Assigned task: The line containing "DFT (r2SCAN) predicts that ZnPtTeO6" marks the end: quote every line from the start of the records below through it, word for word.

Records for the task:
DFT results

r2SCAN + SOC predicts that holes in the valence band of MgCd2ZnO4 (Imma) (remark: The undoped crystal's own electrons and holes change the coefficient by 10 μV/K or more up to 10¹⁸ per cm³ at 900 K, and the second set's often at heavier doping and lower temperature too. Those values hang on the gap, and on giving electrons and holes the same relaxation time. r2SCAN usually makes a gap too narrow. HSE06 gives these bands a gap of 1.92 eV) has a highest power factor over relaxation time (300 K) of 53 ×10¹⁰ W/(m K² s), a highest power factor over relaxation time (600 K) of 110 ×10¹⁰ W/(m K² s) and a highest power factor over relaxation time (900 K) of 140 ×10¹⁰ W/(m K² s).
DFT (r2SCAN) gives barium carbonate (Pmmn) an electronic permittivity of 3.06, an ionic permittivity of 9.33, a refractive index of 1.75, a birefringence of 0.168, a reflectance below the gap of 0.074 and an electronic polarisability of 6.47 Å³ per formula unit. When BaCO3 (Pnma) is measured, the refractive index is 1.6 (pigment). When BaCO3 (witherite, Pnma) is measured, the size of the birefringence is 0.148 (at 589 nm, gamma minus alpha).
DFT (r2SCAN) predicts that ZnPtTeO6 (P4_2nm) (at 600 K) has a cubic forces at classical thermal displacements percent of harmonic of 18, a four phonon percent of heat carrying phonons scattering of 13 and a tunnelling percent of conductivity of 7.
DFT (r2SCAN) gives L12 TiPt3 (Pm-3m) a vibrational free energy (50 K) of 25 meV/atom, a vibrational free energy (100 K) of 21 meV/atom, a vibrational free energy (200 K) of -1 meV/atom, a vibrational free energy (298 K) of -35 meV/atom, a vibrational free energy (600 K) of -181 meV/atom and a vibrational free energy (1000 K) of -434 meV/atom.
DFT (r2SCAN) predicts that FeB-type titanium monosilicide (Pnma) has a plasma energy of 2.5 eV, a root mean square Fermi speed of 0.38 ×10⁶ m/s, a coupling weighted logarithmic mean phonon energy of 30 meV, a coupling weighted root mean square phonon energy of 34 meV, a lambda times mean square phonon energy of 140 meV² and a phonon energy below which half of lambda lies of 29 meV.
hybrid DFT (HSE06) predicts that barium thiosilicate (Pnma) has an electronic permittivity of 4.64, a refractive index of 2.15, a birefringence of 0.054, a reflectance below the gap of 0.134 and an electronic polarisability of 23.7 Å³ per formula unit.
r2SCAN + SOC predicts that Pd5InAs (P4/mmm) (remark: The undoped crystal's own electrons and holes change the coefficient by 10 μV/K or more up to 10²⁰ per cm³ at 300 K, up to 10²¹ at 600 K and up to 10²¹ at 900 K, and the second set's often at heavier doping and lower temperature too. Those values, of which some even have their sign reversed, hang on the overlap, and on giving electrons and holes the same relaxation time. r2SCAN can close a real gap) has a undoped conductivity over relaxation time (a, 300 K) of 190 ×10¹⁸ per Ω m s, a undoped conductivity over relaxation time (a, 600 K) of 190 ×10¹⁸ per Ω m s, a undoped conductivity over relaxation time (a, 900 K) of 200 ×10¹⁸ per Ω m s, a undoped conductivity over relaxation time (c, 300 K) of 270 ×10¹⁸ per Ω m s, a undoped conductivity over relaxation time (c, 600 K) of 270 ×10¹⁸ per Ω m s and a undoped conductivity over relaxation time (c, 900 K) of 280 ×10¹⁸ per Ω m s.
DFT (r2SCAN) gives Li2BaMg(PO4)2 (P-3) a strongest infrared line of 1013 cm-1, a strongest infrared line's intensity of 3145 km/mol, a total infrared intensity of 8352 km/mol and a highest polar longitudinal frequency of 1112 cm-1.
DFT (r2SCAN) predicts that Ti4NbC4 (I4/m) has a superconducting gap of 0.26 meV, a gap spread of 62 %, a London penetration depth of 65 nm, a coherence length of 200 nm, a Sommerfeld coefficient with phonon enhancement of 13 mJ/(K² mol of formula units) and a states of both spins at Fermi level of 0.43 per eV per atom.
r2SCAN + SOC predicts that n-type carriers in ZrP2Se6 (R3) has a Seebeck coefficient at 600 K (doping 1e+18 per cm³) of -735 μV/K, a Seebeck coefficient at 600 K (doping 1e+19 per cm³) of -537 μV/K, a Seebeck coefficient at 600 K (doping 1e+20 per cm³) of -339 μV/K and a Seebeck coefficient at 600 K (doping 1e+21 per cm³) of -145 μV/K.
DFT (r2SCAN) predicts that lithium hexafluorobismuthate (R-3) has a volume of 13 Å³/atom. When it is measured, the volume is 13.55 Å³/atom (diffraction).
DFT (r2SCAN) gives Cu4TiSe4 (I-42m) a nearest neighbours (Cu–Se) of 2.41 Å and a nearest neighbours (Ti–Se) of 2.43 Å.
DFT (r2SCAN) predicts that Sr5Ge2N6 (C2/c) has a formation energy of -0.8 eV/atom.
DFT (r2SCAN) predicts that GaAlP2 (P-4m2) (at 300 K) has a lattice thermal conductivity of 53 W/(m K), an isotopically pure lattice thermal conductivity of 54 W/(m K), a lattice thermal conductivity in 100 nm grains of 18 W/(m K), a lattice thermal diffusivity of 31 mm²/s, an isochoric heat capacity of 1.72 MJ/(m³ K) and a heat capacity weighted anharmonic linewidth percent of frequency of 0.44.
DFT (r2SCAN) gives clinopyroxene CaZnGe2O6 (C2/c) a rms displacement at 298 K (Ge, a) of 0.064 Å, a rms displacement at 298 K (Ge, b) of 0.073 Å, a rms displacement at 298 K (Ge, c) of 0.068 Å, a rms displacement at 298 K (O, a) of 0.085 Å, a rms displacement at 298 K (O, b) of 0.091 Å and a rms displacement at 298 K (O, c) of 0.086 Å.
r2SCAN+U and HSE06 predicts that MgNiGeO4 (Imma) has a static dielectric constant of 8.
orthorhombic perovskite BaPbO3, gap: own, wavelength: 589, thickness: 500 by r²SCAN with independent particles and r²SCAN0's gap => difference in optical absorption threshold between polarizations 0.05 eV, α(589 nm) 10.97 per μm, photovoltaic efficiency limit for an absorber thickness of 500 nm 16.6 %, independent-particle electronic dielectric constant 5.49
AgMgInSe3 [Cm] by r²SCAN+rVV10 with independent particles and HSE06's gap => difference in optical absorption threshold between polarizations 0.51 eV, independent-particle electronic dielectric constant 6.12, photovoltaic efficiency limit for an absorber thickness of 500 nm 26.7 %, α(589 nm) 5.08 per μm
Al2GeSe [I-42d], gap: HSE06, wavelength: 589, thickness: 500 by r²SCAN+rVV10 with independent particles and HSE06's gap => difference in optical absorption threshold between polarizations 0.04 eV, α(589 nm) 0.04 per μm, photovoltaic efficiency limit for an absorber thickness of 500 nm 10.1 %, independent-particle electronic dielectric constant 8.98
MgGeAs2 [I-42d] by r²SCAN+rVV10 with independent particles and HSE06's gap => difference in optical absorption threshold between polarizations 0.22 eV, independent-particle electronic dielectric constant 9.78, photovoltaic efficiency limit for an absorber thickness of 500 nm 25.5 %, α(589 nm) 3.85 per μm
Ag2BeSiS4 [I-4], gap: G0W0, wavelength: 248, thickness: 500 by r²SCAN+rVV10 with independent particles and G0W0's gap => difference in optical absorption threshold between polarizations 0.26 eV, α(248 nm) 42.32 per μm, photovoltaic efficiency limit for an absorber thickness of 500 nm 0.2 %, independent-particle electronic dielectric constant 5.63, ν_d 20.2
NaZn(OH)3 [P42bc], gap: HSE06, wavelength: 589, thickness: 500 by r²SCAN+rVV10 with independent particles and HSE06's gap => difference in optical absorption threshold between polarizations 0.07 eV, α(589 nm) 0.00 per μm, photovoltaic efficiency limit for an absorber thickness of 500 nm 0.0 %, independent-particle electronic dielectric constant 2.50, ν_d 52.9
α-BaZn2As2 by r²SCAN+rVV10 with independent particles and HSE06's gap => difference in optical absorption threshold between polarizations 0.15 eV, independent-particle electronic dielectric constant 12.00, photovoltaic efficiency limit for an absorber thickness of 500 nm 13.3 %, α(589 nm) 13.24 per μm
CuNbO3 [C2/m] by r²SCAN with independent particles and HSE06's gap => difference in optical absorption threshold between polarizations 0.10 eV, independent-particle electronic dielectric constant 5.54, photovoltaic efficiency limit for an absorber thickness of 500 nm 14.7 %, α(589 nm) 0.00 per μm
Mg3Ru2O9 [P-1] by r²SCAN with independent particles and HSE06's gap => difference in optical absorption threshold between polarizations 0.09 eV, independent-particle electronic dielectric constant 6.33, photovoltaic efficiency limit for an absorber thickness of 30 nm 14.3 %, α(589 nm) 9.21 per μm
Hg2ZnS3 [Cmc21], gap: HSE06, wavelength: 589, thickness: 500 by r²SCAN with independent particles and HSE06's gap => difference in optical absorption threshold between polarizations 0.13 eV, α(589 nm) 6.59 per μm, photovoltaic efficiency limit for an absorber thickness of 500 nm 31.7 %, independent-particle electronic dielectric constant 6.80
AuSiP [R3m], gap: own, wavelength: 589, thickness: 500 by r²SCAN with independent particles and r²SCAN+rVV10's gap => difference in optical absorption threshold between polarizations 0.05 eV, α(589 nm) 18.15 per μm, photovoltaic efficiency limit for an absorber thickness of 500 nm 27.0 %, independent-particle electronic dielectric constant 12.94
ScSb3Te6 [R-3m] by r²SCAN with independent particles and HSE06's gap => difference in optical absorption threshold between polarizations 0.24 eV, independent-particle electronic dielectric constant 25.14, photovoltaic efficiency limit for an absorber thickness of 500 nm 19.6 %, α(589 nm) 66.19 per μm
α-Zn2V2O7, gap: HSE06, wavelength: 589, thickness: 500 by r²SCAN+rVV10 with independent particles and HSE06's gap => difference in optical absorption threshold between polarizations 0.10 eV, α(589 nm) 0.00 per μm, photovoltaic efficiency limit for an absorber thickness of 500 nm 0.0 %, independent-particle electronic dielectric constant 4.29, ν_d 20.0
double perovskite Sr2MgWO6 [I4/m], gap: G0W0, wavelength: 365, thickness: 500 by r²SCAN with independent particles and G0W0's gap => difference in optical absorption threshold between polarizations 0.01 eV, α(365 nm) 0.00 per μm, photovoltaic efficiency limit for an absorber thickness of 500 nm 0.0 %, independent-particle electronic dielectric constant 3.99, ν_d 33.1
ZnSn3Nb2O9 [Cm], gap: HSE06, wavelength: 589, thickness: 500 by r²SCAN with independent particles and HSE06's gap => difference in optical absorption threshold between polarizations 0.02 eV, α(589 nm) 0.00 per μm, photovoltaic efficiency limit for an absorber thickness of 500 nm 1.9 %, independent-particle electronic dielectric constant 5.33
Ba2Ti6O11N2 [Cm], gap: own, wavelength: 589, thickness: 500 by r²SCAN with independent particles and r²SCANh's gap => difference in optical absorption threshold between polarizations 0.26 eV, α(589 nm) 0.00 per μm, photovoltaic efficiency limit for an absorber thickness of 500 nm 4.7 %, independent-particle electronic dielectric constant 5.52, ν_d 10.1
GeSi7 [P-43m] by r²SCAN with independent particles and G0W0's gap => difference in optical absorption threshold between polarizations 0.00 eV, independent-particle electronic dielectric constant 10.96, photovoltaic efficiency limit for an absorber thickness of 500 nm 6.6 %, α(589 nm) 0.27 per μm
Al2Te5 [C2/m] by r²SCAN with independent particles and HSE06's gap => difference in optical absorption threshold between polarizations 0.08 eV, independent-particle electronic dielectric constant 11.54, photovoltaic efficiency limit for an absorber thickness of 500 nm 18.0 %, α(589 nm) 17.86 per μm
In3GaN4 [Cm] by r²SCAN with independent particles and HSE06's gap => difference in optical absorption threshold between polarizations 0.10 eV, independent-particle electronic dielectric constant 6.67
DFT-r2SCAN run on Ir2MgS6 in Cmmm, No. 65 finished: crystallographic density D_x = 5.918 g/cm^3, mean nearest-neighbor separation = 2.348 angstrom, cell parameter a = 7.735 angstrom, unit-cell edge length b = 7.853 angstrom, c-axis lattice parameter = 11.11 angstrom, average distance from the S site to its 3 nearest neighbors = 2.388 angstrom
r2SCAN+rVV10 run on ReHfSnS6 in P3m1, No. 156 finished: crystallographic density D_x = 5.742 g/cm^3, mean nearest-neighbor separation = 2.514 angstrom, cell parameter a = 3.604 angstrom, c-axis lattice parameter = 17.37 angstrom, average distance from the Re site to its 6 nearest neighbors = 2.454 angstrom
DFT-PBEsol run on Cu6Ni in C2/m, No. 12 finished: crystallographic density D_x = 9.366 g/cm^3, mean nearest-neighbor separation = 2.490 angstrom, cell parameter a = 8.313 angstrom, unit-cell edge length b = 2.508 angstrom, c-axis lattice parameter = 7.519 angstrom, β (conventional cell) = 95.71 degrees
DFT-r2SCAN run on CdCaC2O6 in R-3, No. 148 finished: crystallographic density D_x = 3.786 g/cm^3, mean nearest-neighbor separation = 1.500 angstrom, cell parameter a = 4.993 angstrom, c-axis lattice parameter = 16.61 angstrom, average distance from the Cd site to its 6 nearest neighbors = 2.312 angstrom
DFT-PBEsol run on Mg6S3SeTe2 in Cm, No. 8 finished: crystallographic density D_x = 3.027 g/cm^3, mean nearest-neighbor separation = 2.525 angstrom, cell parameter a = 15.43 angstrom, unit-cell edge length b = 4.234 angstrom, c-axis lattice parameter = 10.02 angstrom, β (conventional cell) = 105.0 degrees
DFT-r2SCAN run on CuRuC5N6O in I4mm, No. 107 finished: crystallographic density D_x = 1.825 g/cm^3, mean nearest-neighbor separation = 1.259 angstrom, cell parameter a = 7.274 angstrom, c-axis lattice parameter = 11.17 angstrom, average first-shell bond length around the Ru site = 1.771 angstrom
DFT-r2SCAN run on TiCu3 in Pm-3m finished: crystallographic density D_x = 7.562 g/cm^3, mean nearest-neighbor separation = 2.646 angstrom, cell parameter a = 3.741 angstrom, average distance from the Cu site to its 12 nearest neighbors = 2.646 angstrom
DFT-r2SCAN run on La3O in R-3c finished: crystallographic density D_x = 6.466 g/cm^3, mean nearest-neighbor separation = 2.594 angstrom, cell parameter a = 6.592 angstrom, c-axis lattice parameter = 17.72 angstrom, average distance from the La site to its 2 nearest neighbors = 2.594 angstrom
r2SCAN+D3(BJ) run on VSeS in Pm, No. 6 finished: crystallographic density D_x = 4.771 g/cm^3, mean nearest-neighbor separation = 2.383 angstrom, cell parameter a = 5.699 angstrom, unit-cell edge length b = 3.268 angstrom, c-axis lattice parameter = 12.28 angstrom, β (conventional cell) = 99.56 degrees
DFT-PBEsol run on Co7Pt3 in Amm2, No. 38 finished: crystallographic density D_x = 13.90 g/cm^3, mean nearest-neighbor separation = 2.503 angstrom, cell parameter a = 3.634 angstrom, unit-cell edge length b = 3.629 angstrom, c-axis lattice parameter = 18.08 angstrom, average distance from the Co site to its 12 nearest neighbors = 2.551 angstrom
DFT-HSE06 run on NbAg3Se2Te2 in Fmm2, No. 42 finished: crystallographic density D_x = 6.308 g/cm^3, mean nearest-neighbor separation = 2.586 angstrom, cell parameter a = 10.29 angstrom, unit-cell edge length b = 12.79 angstrom, c-axis lattice parameter = 6.639 angstrom, average distance from the Ag site to its 6 nearest neighbors = 3.063 angstrom
r2SCAN+D3(BJ) run on PdPt3Te8 in R-3m, No. 166 finished: crystallographic density D_x = 8.882 g/cm^3, mean nearest-neighbor separation = 2.684 angstrom, cell parameter a = 7.927 angstrom, c-axis lattice parameter = 17.65 angstrom, average distance from the Te site to its 3 nearest neighbors = 2.687 angstrom
DFT-r2SCAN run on NbTaC2 in Pm, No. 6 finished: crystallographic density D_x = 11.04 g/cm^3, mean nearest-neighbor separation = 2.224 angstrom, cell parameter a = 5.486 angstrom, unit-cell edge length b = 3.161 angstrom, c-axis lattice parameter = 7.750 angstrom, β (conventional cell) = 90.01 degrees
DFT-r2SCAN run on AgCrRh2 in P4/mmm (remark: doubtful: a missing or small moment may come from starting with too little spin, or none) finished: crystallographic density D_x = 10.81 g/cm^3, cell parameter a = 2.707 angstrom, c-axis lattice parameter = 7.663 angstrom
DFT-PBEsol run on FrMnP in P4/nmm finished: crystallographic density D_x = 5.361 g/cm^3, mean nearest-neighbor separation = 2.721 angstrom, cell parameter a = 3.939 angstrom, c-axis lattice parameter = 12.34 angstrom, average distance from the P site to its 4 nearest neighbors = 2.325 angstrom
DFT-PBEsol run on AgTiBi2Te4 in P2/m, at 2 GPa finished: crystallographic density D_x = 8.655 g/cm^3, mean nearest-neighbor separation = 2.863 angstrom, average distance from the Ti site to its 6 nearest neighbors = 2.748 angstrom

Response box:
DFT results

r2SCAN + SOC predicts that holes in the valence band of MgCd2ZnO4 (Imma) (remark: The undoped crystal's own electrons and holes change the coefficient by 10 μV/K or more up to 10¹⁸ per cm³ at 900 K, and the second set's often at heavier doping and lower temperature too. Those values hang on the gap, and on giving electrons and holes the same relaxation time. r2SCAN usually makes a gap too narrow. HSE06 gives these bands a gap of 1.92 eV) has a highest power factor over relaxation time (300 K) of 53 ×10¹⁰ W/(m K² s), a highest power factor over relaxation time (600 K) of 110 ×10¹⁰ W/(m K² s) and a highest power factor over relaxation time (900 K) of 140 ×10¹⁰ W/(m K² s).
DFT (r2SCAN) gives barium carbonate (Pmmn) an electronic permittivity of 3.06, an ionic permittivity of 9.33, a refractive index of 1.75, a birefringence of 0.168, a reflectance below the gap of 0.074 and an electronic polarisability of 6.47 Å³ per formula unit. When BaCO3 (Pnma) is measured, the refractive index is 1.6 (pigment). When BaCO3 (witherite, Pnma) is measured, the size of the birefringence is 0.148 (at 589 nm, gamma minus alpha).
DFT (r2SCAN) predicts that ZnPtTeO6 (P4_2nm) (at 600 K) has a cubic forces at classical thermal displacements percent of harmonic of 18, a four phonon percent of heat carrying phonons scattering of 13 and a tunnelling percent of conductivity of 7.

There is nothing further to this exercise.